> [Task prompt]:
Copy each line below that has "oxide".

Records from a data collection:
^^^^^^^^^^^^^^^^

Calculated properties

## NiAs-type MoN (space group P63/mmc), +2% uniaxial strain along [1-100]
MACE-MPA-0 (machine-learned potential) results
cell volume per atom: 10.0 A^3/atom
observed: unstrained MoN (P63mc): volume 10.01 Å³/atom (diffraction)

## Cs2SnBr3I3 (space group Fmm2)
PBE results
cell volume per atom: 44.4 A^3/atom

Simulation summary

| Crystal | Space group | System | Functional | Average volume per atom [A^3/atom] | experiment |
|---|---|---|---|---|---|
| beta-tin | I41/amd | (001) biaxial strain, ε = +3% | GFN1-xTB (tight binding) | 23.5 | unstrained Sn (I41/amd): volume = 27.06 Å³/atom (298 K, diffraction) |
| rhombohedral ordered Na0.6Li0.4F | R-3m | - | GGA-PBEsol | 10.6 | - |
| trigonal ordered CdS0.875Se0.125 | P3m1 | - | PW91 | 26.0 | - |
| rhombohedral lithium tungsten oxide (Li8WO6) | R-3 | - | GGA-PBEsol | 8.5 | - |
| tetragonal ordered Zn0.5Hg0.5I2 | P-4m2 | under uniaxial strain of -2.4% in the [100] direction | PBE+D3(BJ) | 37.3 | - |
| Na3SbAs2Cl2 | Fmm2 | - | GGA-PBEsol | 23.6 | - |
| hcp lead | - | - | r²SCAN | 31.0 | volume = 29.31 Å³/atom (diffraction) |
| tetragonal tungsten ruthenium nitride (WRuN) | I-4m2 | - | GGA-PBE | 12.0 | - |
| SrSc2PbO6 | R32 | - | MACE-MPA-0 (machine-learned potential) | 13.6 | - |
| Pb2Cd2SnTe5 | R3m | - | GGA-PBEsol | 30.2 | - |
| monoclinic ordered CoGe0.5Si0.5 | P21 | - | GGA-PBEsol | 11.2 | - |
| trigonal GeSi14C | P3m1 | under uniaxial strain of +1.6% in the [11-20] direction | GGA-PBEsol | 19.1 | - |
| TlTaO4 | Cmc21 | -0.8% biaxial strain in the (001) plane | MACE-MPA-0 (machine-learned potential) | 14.4 | - |
| trigonal InGaNAs | P3m1 | - | GGA-PBEsol | 18.9 | - |
| orthorhombic tungsten molybdenum oxide (W2MoO9) | Cmmm | (001) biaxial strain, ε = -0.75% | r²SCAN | 14.8 | - |
| hexagonal Pt6Ge2Si | P-6 | - | MACE-MPA-0 (machine-learned potential) | 15.5 | - |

First-principles data

Compound & Symmetry & Case & Theory & Result \\
\hline
Sr$_2$SeBr$_2$ & R-3m & atomically thin sheet, 3 monolayers & PBEsol+D3(BJ)+SOC & ionization potential (IP) 6.6 eV \\
Ag12In3Sn & Fmmm & neutral Ag vacancy (next to 8 Ag and 4 In), 32-atom cell, from the pure elements & PBEsol & defect formation enthalpy ΔH$_f$ 0.7 eV \\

| compound | space group | method | result |
|---|---|---|---|
| double perovskite RuYbSr2O6 | - | r2SCAN | convex hull distance ΔE_hull 0.0 meV/atom; cohesion energy 5.54 eV atom⁻¹; ρ_calc 6.76 g/cm3; formation energy E_f calculated with spin–orbit coupling (SOC) -2.657 eV atom⁻¹ |
| Bi2AuSb2 | C2/m, no. 12 | r²SCAN+rVV10 | mean atomic volume 27.9 Å3/atom |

Simulation summary

crystal; symmetry; case; theory; remark; result
triclinic hafnium zirconium oxide (HfZrO4); P-1, no. 2; substitutional W on the Hf site (W_Hf), ordered structure, atoms exchanged with the bulk elements; rev-vdW-DF2 with HSE06 band edges; not checked against measurements; "defect formation energy E^f for a mid-gap Fermi level 4.79 eV; preferred defect charge q with the electron chemical potential at mid-gap 2 e"
3R-MoS2; R3m; interstitial Cr, with the pure elements as reservoirs; r²SCAN+rVV10 with HSE06 band edges; "a lower state may be missing; not checked against measurements"; "defect formation energy E^f for a mid-gap Fermi level 0.86 eV; preferred defect charge q with the electron chemical potential at mid-gap 1 e"
B-Nb2O5; C2/c, no. 15; substitutional Si on the Nb site (Si_Nb), Δμi = 0 for all elements, relative to the elemental phases; rev-vdW-DF2 with HSE06 band edges; not checked against measurements; "defect formation energy E^f for a mid-gap Fermi level 2.73 eV; preferred defect charge q with the electron chemical potential at mid-gap -1 e"
rhombohedral zinc indium gallium oxide (ZnInGaO4); R3m, no. 160; substitutional Mg on the Ga site (Mg_Ga), Δμi = 0 for all elements, relative to the elemental phases; r²SCAN with HSE06 band edges; not checked against measurements; "defect formation energy E^f for a mid-gap Fermi level -0.27 eV; preferred defect charge q with the electron chemical potential at mid-gap -1 e"
ferroelectric orthorhombic HfO2; -; substitutional Ca on the Hf site (Ca_Hf), Δμi = 0 for all elements, relative to the elemental phases; rev-vdW-DF2 with HSE06 band edges; not checked against measurements; "defect formation energy E^f for a mid-gap Fermi level 2.55 eV; preferred defect charge q with the electron chemical potential at mid-gap -2 e"
cubic Y2O3; Ia-3; interstitial Mg, with the pure elements as reservoirs; r²SCAN with HSE06 band edges; "a lower state may be missing; not checked against measurements"; "defect formation energy E^f for a mid-gap Fermi level -0.12 eV; preferred defect charge q with the electron chemical potential at mid-gap 2 e"
rutile TiO2; -; substitutional Ga on the Ti site (Ga_Ti), Δμi = 0 for all elements, relative to the elemental phases; HSE06; "a hybrid suits this metal reservoir poorly; not checked against measurements"; "defect formation energy E^f for a mid-gap Fermi level 4.77 eV; preferred defect charge q with the electron chemical potential at mid-gap -1 e; ΔEf(q = +1) with the Fermi energy at the VBM 5.64 eV; ΔEf(q = -1) with the Fermi energy at the VBM 6.48 eV"
zinc-blende CdS; -; interstitial O (O_i), Δμi = 0 for all elements, relative to the elemental phases; HSE06; "a lower state may be missing; not checked against measurements"; "defect formation energy E^f for a mid-gap Fermi level 0.35 eV; preferred defect charge q with the electron chemical potential at mid-gap 0.00 e; ΔEf(q = +1) with the Fermi energy at the VBM -0.33 eV; ΔEf(q = 0) with the Fermi energy at the VBM 0.35 eV"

^^^^^^^^^^^^^^^^

> [Output for this exercise]:
| rhombohedral lithium tungsten oxide (Li8WO6) | R-3 | - | GGA-PBEsol | 8.5 | - |
| orthorhombic tungsten molybdenum oxide (W2MoO9) | Cmmm | (001) biaxial strain, ε = -0.75% | r²SCAN | 14.8 | - |
triclinic hafnium zirconium oxide (HfZrO4); P-1, no. 2; substitutional W on the Hf site (W_Hf), ordered structure, atoms exchanged with the bulk elements; rev-vdW-DF2 with HSE06 band edges; not checked against measurements; "defect formation energy E^f for a mid-gap Fermi level 4.79 eV; preferred defect charge q with the electron chemical potential at mid-gap 2 e"
rhombohedral zinc indium gallium oxide (ZnInGaO4); R3m, no. 160; substitutional Mg on the Ga site (Mg_Ga), Δμi = 0 for all elements, relative to the elemental phases; r²SCAN with HSE06 band edges; not checked against measurements; "defect formation energy E^f for a mid-gap Fermi level -0.27 eV; preferred defect charge q with the electron chemical potential at mid-gap -1 e"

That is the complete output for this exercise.